Four candidates will be placed on the ballot to be on the Penn State board of trustees in the upcoming alumni trustee election after a subcommittee of the board gave its stamp of approval Monday afternoon.
The nominating subcommittee of the board of trustees approved putting four candidates — Joseph DeRenzo, Karen Keller, Ali Krieger and Jay Paterno — who garnered 50 or more signatures and submitted the appropriate paperwork, on the ballot after reviewing each candidate against a screening matrix during an executive session prior to the public meeting. The screening matrix includes the materials the candidate submitted, a skills matrix, experience, commitment and service to Penn State, a background check and Code of Conduct alignment.
The subcommittee publicly went through the candidates one by one, and subcommittee members had the opportunity to object to whether a candidate is qualified. No member objected to any of the candidates. Had there been an objection, it would have required a two-thirds majority vote of the subcommittee to disqualify a candidate.

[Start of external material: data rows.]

Computed values

At the PBEsol level, Mg2Zn2S3Se in P3m1 shows a cell volume per atom of 21.7 Å³ per atom.
According to PET-MAD-S 1.6 (machine-learned potential), Cu2In2SSe3 in C2 ((100) plane strained biaxially by +3%) has a cell volume per atom of 24.1 Å³ per atom.
At the PBE+D3 level, Ge2CO2 in I-4m2 shows a cell volume per atom of 12.4 Å³ per atom.
According to PBE+D3(BJ), Sn2S3Te in P3m1 has a cell volume per atom of 24.3 Å³ per atom.
At the PET-OMat-S+D3(BJ) (machine-learned potential) level, TaNbP2 in Imm2 (Imm2 order with 33% unlike pairs) shows a cell volume per atom of 15.5 Å³ per atom.
At the LDA level, Mg2TiGeO6 in R3 (under uniaxial strain of -0.5% in the [0001] direction) shows a cell volume per atom of 9.7 Å³ per atom.
According to PET-OMat-S+D3(BJ) (machine-learned potential), strontiofluorite (strontium difluoride) ((001) plane strained biaxially by -1.5%) has a cell volume per atom of 16.1 Å³ per atom. In experiments on unstrained SrF2 (Fm-3m), the volume is 15.54 Å³/atom (diffraction).
According to PET-OMat-S (machine-learned potential), cubic potassium hexachlorotellurate(IV) has a cell volume per atom of 31.1 Å³ per atom. When it is measured, the volume is 28.96 Å³/atom (diffraction).
According to LAK, HfZrSe4 in I-4m2 has a cell volume per atom of 28.3 Å³ per atom.
At the PET-OMAD-S (machine-learned potential) level, PtRuNi2Si4 in Pm shows a cell volume per atom of 13.1 Å³ per atom.
At the LDA level, PbFe2SnO6 in P4/mmm shows a cell volume per atom of 10.4 Å³ per atom.
At the PBEsol level, BiTe3 in R3m shows a cell volume per atom of 31.3 Å³ per atom.
At the CHGNet 0.3.0 (machine-learned potential) level, AlB2-type lutetium diboride in P6/mmm shows a cell volume per atom of 11.2 Å³ per atom. When it is measured, the volume is 11.26 Å³/atom (diffraction).
According to PBEsol, Zn5S4Te in R3m has a cell volume per atom of 20.8 Å³ per atom.
According to PBEsol, La2ZnSiO6 in P4/mmm has a cell volume per atom of 11.2 Å³ per atom.
At the PET-MAD-S 1.6 (machine-learned potential) level, Ta3Ru5B2 in P4/mbm shows a cell volume per atom of 13.2 Å³ per atom.
At the PET-OMat-S+D3(BJ) (machine-learned potential) level, AlB5N6 in P3m1 (+2% uniaxial strain along [1-100]) shows a cell volume per atom of 6.7 Å³ per atom.
At the r²SCAN level, InAuO in Cmme shows a cell volume per atom of 20.3 Å³ per atom.
At the PET-OMat-S (machine-learned potential) level, K2TeOF4 in Cmcm (under an applied pressure of 4.5 GPa) shows a cell volume per atom of 16.2 Å³ per atom. As measured, K2TeOF4 (Cmcm) at ambient pressure has a volume of 17.95 Å³/atom (diffraction).
At the PBE+U level, Li2H2OS in Pm shows a cell volume per atom of 11.4 Å³ per atom.
According to Stillinger-Weber (force field), CdZnS2 in P3m1 (+3% uniaxial strain along [11-20]) has a cell volume per atom of 22.5 Å³ per atom.
According to PET-OMAD-S (machine-learned potential), CdZnTe2 in P3m1 has a cell volume per atom of 31.1 Å³ per atom.
At the MACE-MPA-0 (machine-learned potential) level, LiAlCr4S8 in F-43m shows a cell volume per atom of 18.1 Å³ per atom.
At the LDA level, InGa3Te4 in P3m1 (-1% biaxial strain in the (0001) plane) shows a cell volume per atom of 30.0 Å³ per atom.
At the CHGNet 0.3.0 (machine-learned potential) level, SrBaTi2O6 in P4/mmm shows a cell volume per atom of 12.7 Å³ per atom.
According to SCAN, α-elemental tin has a cell volume per atom of 35.0 Å³ per atom. In experiments on it, the volume is 34.19 Å³/atom (diffraction).
At the MACE-MPA-0 (machine-learned potential) level, Co2HfSi2 in I4/mmm shows a cell volume per atom of 13.5 Å³ per atom.
At the LDA level, AlBN2 in P-6m2 shows a cell volume per atom of 11.9 Å³ per atom.
According to SevenNet-l3i5 (machine-learned potential), Cs2HfCl3I3 in R3m has a cell volume per atom of 42.7 Å³ per atom.
At the SevenNet-l3i5 (machine-learned potential) level, rock-salt KCl in Fm-3m shows a cell volume per atom of 32.6 Å³ per atom. When it is measured, the volume is 30.94 Å³/atom (diffraction).
At the GFN1-xTB (tight binding) level, GaAl2As3 in Imm2 (at 3 GPa) shows a cell volume per atom of 21.5 Å³ per atom.
At the GFN1-xTB (tight binding) level, SnSi3 in P3m1 ((0001) plane strained biaxially by -0.8%) shows a cell volume per atom of 23.8 Å³ per atom.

There are nine trustees elected by alumni and the terms are staggered so three expire each year. This election will have two incumbents on the ballot: Krieger and Paterno. DeRenzo and Keller both unsuccessfully ran in the 2025 alumni trustee election, and came in fifth and seventh, respectively, in the voting.
Last year, the board approved revisions to the bylaws, including adding a section to the elections appendix that states alumni trustee candidates who do not complete the requirements determined by the board office are ineligible to be nominated or elected. Therefore, write-in candidates are not allowed. Another revision added a review of the candidate’s social media and online presence as part of the background check process.
This is the second alumni trustee election under recently changed bylaws that give current trustees more say over who can and cannot be on the ballot. In 2024 the board approved new bylaws that created a nominating subcommittee that has the power to determine who is and isn’t “qualified” to be on the ballot. So far they’ve only determined one candidate, former alumni trustee Barry Fenchak, to be unqualified in 2025 and barred him from appearing on the ballot. He unsuccessfully ran a write-in campaign and later, after a legal battle, the trustees removed him from the board — which banned him from running for election again — over code of conduct violations.
Voting for the alumni trustee election begins at 9 a.m. April 20; alumni have until 9 a.m. on May 7 to cast their vote. Election results will be announced during the May 8 trustees meeting. In the 2025 trustee election, 17,720 alumni voted out of the 743,852 total eligible votes.
Penn State’s board of trustees is broken down into nine distinct groups: nine members elected by alumni, six members appointed by the governor, six members elected by agricultural societies, six members elected by the board representing business and industry, three at-large trustees, one student trustee, one academic trustee and the immediate past president of the Penn State Alumni Association. Five members are also ex-officio by right of their office, including Pennsylvania Governor Josh Shapiro, Penn State President Neeli Bendapudi, Secretary of Agriculture Russell C. Redding, Secretary of Education Carrie Rowe and Secretary of Conservation and Natural Resources Cynthia A. Dunn.